I do not agree with everything Adele Berlin argues for in her explanation of the main message of the book of Job, but I think that her concluding paragraph is worth thinking about.
“If Job was wise at the beginning of the story, he is even wiser at its end, especially about God’s ways. His wisdom far surpasses that of his friends, who “did not speak correctly” about God as Job did (42:7). And we the readers, who saw in the prologue a God that Job did not see and thought that we knew more about the workings of God than Job knew, must now admit that our knowledge of God was also severely limited. By learning first-hand about God’s wisdom, Job learned about what it means to be human. Our human-ness is most evident in our drive to acquire wisdom at any price, as we see from the Garden of Eden story, a story which, by the way, not only says that the acquisition of wisdom eliminated the possibility of immortality, but also tells us that the result of this acquisition is that the human condition is one of pain and toil. At the same time, despite God’s concern that wisdom renders humans God-like, human wisdom will never reach the level of God’s wisdom. It can only approximate divine wisdom when it is accompanied by the fear of the Lord, the Bible’s sine qua non for wisdom.

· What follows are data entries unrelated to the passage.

First-principles data

BaZnInSn in R3m by GGA-PBEsol (remark: without LO-TO splitting) -> highest-frequency Γ mode without LO–TO splitting 152 cm^-1
hexagonal ordered RbGaSi0.5Ge0.5 in P-6m2 by MACE-MPA-0 (machine-learned potential) (remark: without LO-TO splitting) -> highest-frequency Γ mode without LO–TO splitting 289 cm^-1
monoclinic FeNi2Te4 in C2/m, +3% biaxial strain parallel to (001), zero out-of-plane strain by GGA-PBEsol (remark: without LO-TO splitting) -> highest-frequency Γ mode without LO–TO splitting 192 cm^-1
rhombohedral V4Pt in R-3m by GGA-PBEsol (remark: without LO-TO splitting) -> highest-frequency Γ mode without LO–TO splitting 313 cm^-1
cubic Ir3In in Pm-3m by DFT-LDA (remark: without LO-TO splitting) -> highest-frequency Γ mode without LO–TO splitting 218 cm^-1
tetragonal K2CdSiSe4 in I-42m, at the lattice parameters of Ag2CdSiSe4 by PET-OMAD-S (machine-learned potential) (remark: without LO-TO splitting) -> highest-frequency Γ mode without LO–TO splitting 481 cm^-1
Hg3PtSn8 in Pm-3m by r²SCAN (remark: without LO-TO splitting) -> highest-frequency Γ mode without LO–TO splitting 128 cm^-1
rhombohedral MgLa2ZrO6 in R-3 by HSE (remark: without LO-TO splitting) -> highest-frequency Γ mode without LO–TO splitting 712 cm^-1
tetragonal RuCu3 in I4/mmm by HSE (remark: without LO-TO splitting) -> highest-frequency Γ mode without LO–TO splitting 253 cm^-1
orthorhombic Ir2CuNiAl4 in C222 by PET-OMat-S (machine-learned potential) (remark: without LO-TO splitting) -> highest-frequency Γ mode without LO–TO splitting 495 cm^-1
Co2NbSi2 in I4/mmm, +2.4% biaxial strain in the (100) plane by DFT-LDA (remark: without LO-TO splitting) -> highest-frequency Γ mode without LO–TO splitting 542 cm^-1
orthorhombic aluminum(III) oxide (Al2O3) in Pnma by r²SCAN (remark: without LO-TO splitting) -> highest-frequency Γ mode without LO–TO splitting 952 cm^-1 [experiment: Al2O3 (corundum, R-3c): highest zone-centre phonon = 751 cm⁻¹ (ceramic, Raman backscattering)]
tetragonal Na2AgPO4 in I-42m by GGA-PBEsol (remark: without LO-TO splitting) -> highest-frequency Γ mode without LO–TO splitting 972 cm^-1
monoclinic Si3C2 in Cm by PET-OMAD-S (machine-learned potential) (remark: without LO-TO splitting) -> highest-frequency Γ mode without LO–TO splitting 975 cm^-1
trigonal ordered In0.125Ga0.875Se0.75S0.25 in P3m1, at p = 2 GPa by rVV10 (remark: without LO-TO splitting) -> highest-frequency Γ mode without LO–TO splitting 315 cm^-1
tetragonal V2MoAu in P4/mmm, at the lattice parameters of Ti2MoAu by HSEsol (remark: without LO-TO splitting) -> highest-frequency Γ mode without LO–TO splitting 269 cm^-1
tetragonal B2CTe in I-42d by r²SCAN (remark: without LO-TO splitting) -> highest-frequency Γ mode without LO–TO splitting 860 cm^-1
tetragonal KGaSnS4 in I-4, biaxially strained by +0.75% in the (001) plane by GGA-PBEsol (remark: without LO-TO splitting) -> highest-frequency Γ mode without LO–TO splitting 361 cm^-1
trigonal Ga2Al2N3As in P3m1, at p = 5 GPa by HSE (remark: without LO-TO splitting) -> highest-frequency Γ mode without LO–TO splitting 737 cm^-1
tetragonal Hg3SeTe2 in I-4m2, uniaxial strain ε = -1.5% along [100] by PET-OMAD-S (machine-learned potential) (remark: without LO-TO splitting) -> highest-frequency Γ mode without LO–TO splitting 149 cm^-1
beta-molybdenum digermanide, uniaxial strain ε = -1.2% along [100] by HSE (remark: without LO-TO splitting) -> highest-frequency Γ mode without LO–TO splitting 279 cm^-1
ZrBiSe in Immm by MACE-MPA-0 (machine-learned potential) (remark: without LO-TO splitting) -> highest-frequency Γ mode without LO–TO splitting 202 cm^-1
cubic indium digermanate by r²SCAN (remark: without LO-TO splitting) -> highest-frequency Γ mode without LO–TO splitting 818 cm^-1
tetragonal NaAgC2 in P4/mmm by MACE-MPA-0 (machine-learned potential) (remark: without LO-TO splitting) -> highest-frequency Γ mode without LO–TO splitting 1930 cm^-1 [experiment: highest zone-centre phonon = 1965 cm⁻¹ (powder, Raman)]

This, of course, is the teaching of all the biblical wisdom books. Job, however, needed to learn it for himself, for throughout the book Job based his knowledge on personal experience rather than on traditional teachings. Does the book of Job, then, add nothing to the traditional teachings? Does it take us on that tortuous journey of the mind only to return us empty to our starting-place? Yes and no. Like Gilgamesh, whose quest for immortality is the flip side of Job’s quest for understanding, we return home without the answer we set out to find, but we are much wiser for the journey. So what does the book add to traditional teachings? Let me suggest that if traditional teaching says that the fear of the Lord leads to wisdom, the book of Job shows that wisdom leads to the fear of the Lord.”
Adele Berlin, “What Is the Book of Job About?” in A Common Cultural Heritage: Studies on Mesopotamia and the Biblical World in Honor of Barry L. Eichler, ed. Grant Frame; Barry Lee Eichler; et al. (Bethesda, MD: CDL, 2011), 119.